▶ _DESCRIPTION OF THE TASK_: Use the entries below and reproduce exactly the lines from the one containing "Si 10.307 4.649 2.19" down to the one containing "Si 16.05 5.264 6.583", both of them included.

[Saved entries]
Content starts
Mo 8.023 1.988 10.96
Mo 12.636 2.033 10.963
Si 5.765 3.329 10.967
Si 10.331 3.337 10.977
Si 3.432 4.636 10.966
Si 8 4.615 10.97
Si 12.576 4.639 10.987
Mo 5.727 5.954 10.958
Mo 10.313 5.95 10.965
Mo 14.894 5.964 10.959
Si 8.049 7.27 10.997
Si 12.623 7.295 10.968
Si 17.186 7.277 10.967
Si 10.302 8.582 10.969
Si 14.866 8.595 10.963
Mo 8.071 9.889 10.953
Mo 12.595 9.921 10.96
Mo 17.071 9.859 10.958
Si 10.32 11.256 10.959
Si 14.893 11.254 10.967
Mg 19.249 11.054 11.204
Si 1.285 1.054 11.337

A periodic cell (MgMo54Si108), relaxed in r2SCAN:
163
Lattice="0 0 13.1544 13.7519 0 0 6.876 11.9095 0" pbc="T T T"
Mo 6.874 0.001 0
Si 4.586 1.301 0.002
Mo 11.467 7.948 0.004
Mo 16.045 7.944 -0.001
Si 13.764 9.248 0
Si 6.86 10.607 0.002
Si 16.044 10.62 0.004
Si 12.428 1.261 1.75
Mo 14.903 2.038 2.125
Si 8.223 11.089 2.069
Si 3.457 0.679 2.215
Si 8.039 0.653 2.187
Mo 5.743 1.986 2.171
Mo 10.226 2.04 2.154
Si 3.43 3.344 2.183
Si 7.978 3.337 2.184
Si 12.618 3.513 2.241
Si 5.751 4.616 2.189
Si 10.307 4.649 2.19
Si 14.942 4.643 2.173
Mo 3.442 5.96 2.189
Mo 8.021 5.951 2.194
Mo 12.609 5.99 2.193
Si 5.705 7.263 2.169
Si 10.304 7.291 2.196
Si 14.887 7.3 2.192
Si 8.048 8.53 2.187
Si 12.655 8.601 2.193
Si 17.207 8.582 2.185
Mo 5.712 9.841 2.166
Mo 10.348 9.91 2.197
Mo 14.912 9.93 2.198
Si 12.594 11.272 2.197
Si 17.208 11.272 2.193
Si 13.392 0.033 3.171
Si 5.731 0.66 4.392
Si 10.319 0.664 4.379
Mo 3.539 2.047 4.384
Mo 8.025 1.991 4.388
Mo 12.537 2.088 4.372
Si 5.756 3.314 4.388
Si 10.323 3.343 4.39
Si 14.928 3.365 4.368
Si 3.436 4.632 4.391
Si 8.001 4.619 4.391
Si 12.572 4.658 4.426
Mo 5.731 5.941 4.385
Mo 10.313 5.967 4.391
Mo 14.898 5.963 4.382
Si 8.057 7.279 4.402
Si 12.628 7.303 4.394
Si 17.199 7.279 4.391
Si 5.728 8.472 4.363
Si 10.302 8.573 4.404
Si 14.869 8.586 4.393
Mo 8.041 9.829 4.379
Mo 12.607 9.928 4.388
Mo 17.157 9.901 4.407
Si 10.357 11.25 4.426
Si 14.927 11.272 4.388
Mg 1.335 0.776 4.556
Si 19.38 10.827 4.757
Mo 6.887 0 6.582
Si 4.614 1.307 6.597
Si 9.17 1.298 6.575
Si 13.713 1.326 6.605
Si 2.29 2.645 6.571
Si 6.882 2.673 6.58
Si 11.454 2.679 6.573
Mo 4.593 3.979 6.599
Mo 9.166 3.976 6.582
Mo 13.759 3.994 6.583
Si 6.879 5.266 6.59
Si 11.457 5.281 6.59
Si 16.05 5.264 6.583
Si 4.588 6.621 6.589
Si 9.172 6.634 6.589
Si 13.758 6.64 6.586
Mo 6.878 7.911 6.602
Mo 11.471 7.94 6.585
Mo 16.044 7.932 6.585
Si 9.197 9.234 6.594
Si 13.755 9.24 6.585
Si 18.33 9.197 6.627
Si 11.481 10.606 6.603
Si 16.025 10.609 6.595
Mo 18.292 11.895 6.635
Si 6.989 10.598 6.659
Mo 9.239 11.894 6.707
Si 12.637 0.647 8.775
Si 3.504 0.65 8.799
Si 8.046 0.655 8.771
Mo 5.746 1.989 8.78
Mo 10.314 1.996 8.772
Mo 14.898 1.997 8.781
Si 3.417 3.321 8.766
Si 8.008 3.325 8.769
Si 12.588 3.332 8.763
Si 5.756 4.622 8.775
Si 10.334 4.63 8.766
Si 14.924 4.627 8.767
Mo 3.44 5.958 8.775
Mo 8.033 5.952 8.781
Mo 12.606 5.963 8.773
Si 5.712 7.286 8.778
Si 10.304 7.292 8.777
Si 14.879 7.292 8.772
Si 8.055 8.585 8.781
Si 12.632 8.592 8.778
Si 17.204 8.583 8.788
Mo 5.748 9.918 8.782
Mo 10.341 9.908 8.797
Mo 14.899 9.924 8.777
Si 8.017 11.263 8.809
Si 12.608 11.258 8.782
Si 17.161 11.255 8.784
Si 1.155 0.644 10.924
Si 10.281 0.661 10.947
Mo 12.613 2 10.946
Si 10.316 3.339 10.93
Si 14.923 3.334 10.95
Si 12.585 4.635 10.949
Si 5.719 0.657 10.967
Mo 3.445 1.992 10.966
Mo 8.02 1.992 10.96
Si 5.752 3.327 10.961
Si 3.424 4.625 10.952
Si 7.994 4.627 10.959
Mo 5.729 5.958 10.957
Mo 10.319 5.965 10.956
Mo 14.906 5.966 10.953
Si 8.049 7.291 10.962
Si 12.633 7.297 10.962
Si 17.21 7.291 10.962
Si 5.713 8.589 10.962
Si 10.304 8.585 10.962
Si 14.883 8.592 10.963
Mo 8.025 9.927 10.971
Mo 12.62 9.927 10.971
Mo 17.19 9.922 10.958
Si 10.36 11.253 10.963
Si 14.918 11.261 10.965
Si 19.515 11.267 10.951
Si 13.839 1.323 13.03
Mo 11.419 0.02 13.093
Si 9.133 1.304 13.132
Si 2.311 2.706 13.142
Si 6.874 2.682 13.146
Si 11.428 2.748 13.08
Mo 4.586 3.981 13.149
Mo 9.162 3.997 13.136
Mo 13.746 4.019 13.13
Si 6.875 5.278 13.146
Si 11.461 5.306 13.143
Si 16.05 5.292 13.14
Si 4.583 6.638 13.144
Si 9.171 6.637 13.149
Si 13.76 6.654 13.144
Mo 6.883 7.926 13.148
Si 9.179 9.225 13.137
Si 18.332 9.235 13.145
Mo 9.189 11.9 13.125
Si 11.484 10.61 13.152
Content ends
▶ _RESULT OF THE TASK_:
Si 10.307 4.649 2.19
Si 14.942 4.643 2.173
Mo 3.442 5.96 2.189
Mo 8.021 5.951 2.194
Mo 12.609 5.99 2.193
Si 5.705 7.263 2.169
Si 10.304 7.291 2.196
Si 14.887 7.3 2.192
Si 8.048 8.53 2.187
Si 12.655 8.601 2.193
Si 17.207 8.582 2.185
Mo 5.712 9.841 2.166
Mo 10.348 9.91 2.197
Mo 14.912 9.93 2.198
Si 12.594 11.272 2.197
Si 17.208 11.272 2.193
Si 13.392 0.033 3.171
Si 5.731 0.66 4.392
Si 10.319 0.664 4.379
Mo 3.539 2.047 4.384
Mo 8.025 1.991 4.388
Mo 12.537 2.088 4.372
Si 5.756 3.314 4.388
Si 10.323 3.343 4.39
Si 14.928 3.365 4.368
Si 3.436 4.632 4.391
Si 8.001 4.619 4.391
Si 12.572 4.658 4.426
Mo 5.731 5.941 4.385
Mo 10.313 5.967 4.391
Mo 14.898 5.963 4.382
Si 8.057 7.279 4.402
Si 12.628 7.303 4.394
Si 17.199 7.279 4.391
Si 5.728 8.472 4.363
Si 10.302 8.573 4.404
Si 14.869 8.586 4.393
Mo 8.041 9.829 4.379
Mo 12.607 9.928 4.388
Mo 17.157 9.901 4.407
Si 10.357 11.25 4.426
Si 14.927 11.272 4.388
Mg 1.335 0.776 4.556
Si 19.38 10.827 4.757
Mo 6.887 0 6.582
Si 4.614 1.307 6.597
Si 9.17 1.298 6.575
Si 13.713 1.326 6.605
Si 2.29 2.645 6.571
Si 6.882 2.673 6.58
Si 11.454 2.679 6.573
Mo 4.593 3.979 6.599
Mo 9.166 3.976 6.582
Mo 13.759 3.994 6.583
Si 6.879 5.266 6.59
Si 11.457 5.281 6.59
Si 16.05 5.264 6.583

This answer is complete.